Power control in point-to-multipoint systems

Details Power control in point-to-multipoint systems Power control in point-to-multipoint systems

1998-05-15

2001-10-23

Maung, Nay (Department: 2681)

Telecommunications

Transmitter and receiver at separate stations

Plural transmitters or receivers

C455S069000, C455S127500, C455S561000

Reexamination Certificate

active

06308080

ABSTRACT:

TECHNICAL FIELD OF THE INVENTION
This invention relates to point-to-multipoint systems and more particularly to downstream and or upstream power control of these systems.
BACKGROUND OF THE INVENTION
Point-to-multipoint communication systems provide service to a large number of subscribers or remote stations from a central base station (or central base station) at each node. To maximize the number of subscribers serviced by the base station, the node may be sectorized into several sectors with a separate transceiver (transmitter and receiver) and antenna system for each sector. This provides for 100% frequency reuse on each sector. The polarization of transmitted and received signal may alternate about the node as disclosed in J. Leland Langston application Ser. No. 08/345,183, filed Nov. 28, 1994 entitled “Low Power, Short Range Point-to-Multipoint Communications System” incorporated herein by reference. This provides for 100% frequency reuse but creates sector to sector interference possibilities.
Previous 2-way point-to-multipoint systems include cellular telephony systems, wireless local loop systems, and satellite communication systems. Cellular telephone systems and wireless local loop systems incorporate a method of power control to minimize subscriber transmitted power. The power control system maintains each subscriber at threshold. In addition, both cellular telephone systems and wireless local loop systems do not re-use the same frequency at a base station. This does not eliminate the interference problems associated with systems like that in the Langston application that reuse frequencies at a base station to maximize capacity.
Other fixed wireless systems are known to use a measurement of signal to noise ratio to perform power control. The disadvantage of using signal to noise as a criteria for power control is that the power setting at the subscriber is performed on system interference as well as receiver noise. This is because the signal to noise measurement includes interference and actually measures signal to noise plus interference ratio. If subscriber power is increased when high interference is measured, the result is a further increase in interference.
The interference increase caused by increasing subscriber power may occur elsewhere in the system on a common frequency channel (frequency reuse between sectors and between nodes) and would be difficult to detect. It could further cause an increase in subscriber power elsewhere in the system resulting in or snowball effect, or system instability.
SUMMARY OF THE INVENTION
This invention overcomes the problem of sensing interference by sensing this signal power received.
Point-to-multipoint communications systems provide service to a large number of subscribers from a central base station location. To maximize the number of subscribers serviced by a base station, the base station may be sectorized into several sectors or sub-sectors.
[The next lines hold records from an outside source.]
First-principles data

[DFT (PBEsol)] Ca2MgRuO6 [C2/m], neutral Mg-on-Ru antisite, 40-atom cell: density of states within about 0.4 eV of the Fermi energy = 0.415 states/eV per atom, DOS spin polarization near E_F = 18.51 %, cell spin magnetic moment = 1.599 μB, maximum local spin moment = 0.342 μB
[DFT (PBEsol)] NpPd3 [Pm-3m, #221], point defect Pd_i^0, 32-atom supercell: density of states within about 0.4 eV of the Fermi energy = 1.823 states/eV per atom, cell spin magnetic moment = 0.000 μB, maximum local spin moment = 3.241 μB
[AM05] Cu (copper) [Fm-3m, #225], point defect Bi_Cu, substituted fraction x = 1/27 (remark: doubtful): density of states within about 0.4 eV of the Fermi energy = 0.324 states/eV per atom
[SG4] orthorhombic lanthanum titanium trioxide [Pnma, #62]: density of states within about 0.4 eV of the Fermi energy = 0.479 states/eV per atom
[hybrid DFT (HSE06)] SrLaPt2P2 [P-3m1, #164], point defect Vac_Pt^0, 24-atom supercell: density of states within about 0.4 eV of the Fermi energy = 0.206 states/eV per atom
[hybrid DFT (HSE06)] V4AlSe8 [F-43m, #216], point defect Al_i^0, 26-atom supercell: density of states within about 0.4 eV of the Fermi energy = 0.026 states/eV per atom, DOS spin polarization near E_F = 97.58 %, cell spin magnetic moment = 17 μB, maximum local spin moment = 2.508 μB
[hybrid DFT (HSE06)] YRh2As2 [P4/nmm, #129]: density of states within about 0.4 eV of the Fermi energy = 0.414 states/eV per atom
[DFT-LDA] Y2AgGa9 [P4/mmm, #123]: density of states within about 0.4 eV of the Fermi energy = 0.321 states/eV per atom
[DFT (r2SCAN)] Ta8Co3NiAl12 [R-3m, #166]: density of states within about 0.4 eV of the Fermi energy = 0.698 states/eV per atom, ΔE_mix vs. R-3m Ta2NiAl3 and R-3m Ta2CoAl3 = 1.304 meV atom⁻¹
[EV93] WAl3 [C2/m, #12], point defect H_i^0, 32-atom supercell: density of states within about 0.4 eV of the Fermi energy = 0.196 states/eV per atom
[hybrid DFT (HSE06)] Co2AlSi2 [P-3m1, #164]: density of states within about 0.4 eV of the Fermi energy = 0.238 states/eV per atom
[HISS] PdNb2Se6 [C2/m]: density of states within about 0.4 eV of the Fermi energy = 0.127 states/eV per atom
[HSE03] AgZn7Ga4 [P-3m1, #164], point defect Vac_Zn^0 (site 2 of 4), 48-atom supercell: density of states within about 0.4 eV of the Fermi energy = 0.300 states/eV per atom
[DFT (r2SCAN)] MoPd5CuAg [Fmm2, #42]: density of states within about 0.4 eV of the Fermi energy = 0.710 states/eV per atom, ΔE_mix vs. I4/mmm MoPd5Ag2 and I4/mmm MoPd5Cu2 = 20.47 meV atom⁻¹
[r2SCAN+D3(BJ)] BaPt2Cd4 [P42/mnm, #136], point defect Zn_Cd, substituted fraction x = 1/16: density of states within about 0.4 eV of the Fermi energy = 0.344 states/eV per atom
[DFT (PBEsol)] MnIr2Al3 [P4/mmm, #123], point defect Ge_Al (8-fold site), substituted fraction x = 1/12 (remark: doubtful: it relaxed to a cell whose proportions differ from the given one's by over 8%): density of states within about 0.4 eV of the Fermi energy = 0.430 states/eV per atom, DOS spin polarization near E_F = -61.40 %, cell spin magnetic moment = 5.333 μB, maximum local spin moment = 1.408 μB
[DFT (PBEsol)] LaIrSn [P31m, #157], point defect In_Sn, substituted fraction x = 1/9: density of states within about 0.4 eV of the Fermi energy = 0.598 states/eV per atom
[DFT (r2SCAN)] La2BiS [R-3m], Sr substituting for La, 1 in 14: density of states within about 0.4 eV of the Fermi energy = 0.431 states/eV per atom
[hybrid DFT (HSE06)] Al3NAsSb [Cm, #8], point defect Vac_N^0 (site 1 of 2), 36-atom supercell: density of states within about 0.4 eV of the Fermi energy = 0.129 states/eV per atom
[hybrid DFT (HSE06)] Ti4AuN3 [P63/mmc, #194], point defect B_N (site 2 of 2), 16.7% B-doped: density of states within about 0.4 eV of the Fermi energy = 0.340 states/eV per atom
[optB88-vdW] CaLa5 [P4/mmm], Zr substituting for Ca, 1 in 4: density of states within about 0.4 eV of the Fermi energy = 1.593 states/eV per atom
[DFT (PBEsol)] Zr5In3 [Cmmm, #65]: density of states within about 0.4 eV of the Fermi energy = 0.940 states/eV per atom, Hill-averaged shear modulus G_H = 39.40 GPa, Young's modulus E in the Hill approximation = 104.7 GPa, Poisson's ratio (Voigt–Reuss–Hill average) = 0.328
[TASK] Sc2HfP2 [P4/mbm, #127], point defect Cl_P, substituted fraction x = 1/16: density of states within about 0.4 eV of the Fermi energy = 0.606 states/eV per atom
[hybrid DFT (HSE06)] SrCa2Pt9 [C2/m, #12], point defect Hf_Ca, substituted fraction x = 1/6: density of states within about 0.4 eV of the Fermi energy = 0.451 states/eV per atom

This provides for 100% frequency reuse on each sector but creates sector to sector interference issues that must be addressed.
A solution to address the sector to sector interference issues according to one embodiment is to incorporate a system wide power control system that controls transmitter power at both the base station and the subscriber. Both downstream and upstream paths require different methods of power control .
Downstream power according to another embodiment is required to be controlled and therefore a need to maintain output power levels of the transmitters. The base station transmitter must provide for adequate power levels to provide services to all subscribers in its servicing area over environmental conditions but the transmitter must operate in a linear region to control side lobe distortion.
Upstream communications from all subscribers to the base station is accomplished with a base station receiver. In the case where the base station receiver is shared with multiple subscribers, some method must be employed to control the upstream power levels of the multiple carriers to prevent destructive interference of the upstream carriers.
In accordance with another embodiment of the present invention both downstream and upstream power control for a point-to-multipoint communication system is provided. In accordance with one embodiment a method of controlling downstream power is provided. In accordance with other embodiments two methods for upstream power control is described. A first method in accordance with another embodiment enables the subscriber unit to obtain levels for transmitted power by performing measurements on received signals from the base station. A second method in accordance with another embodiment incorporates a closed loop approach that is unique because it applies power control from the subscriber to the base station back to a central office. One embodiment incorporates a unique injection tone in the base station receiver used for power control reference and receiver calibration. Two methods are presented for receiver calibration in accordance with other embodiments. Both methods are unique in that they offer a continuous calibrations scheme maximizing power control accuracy.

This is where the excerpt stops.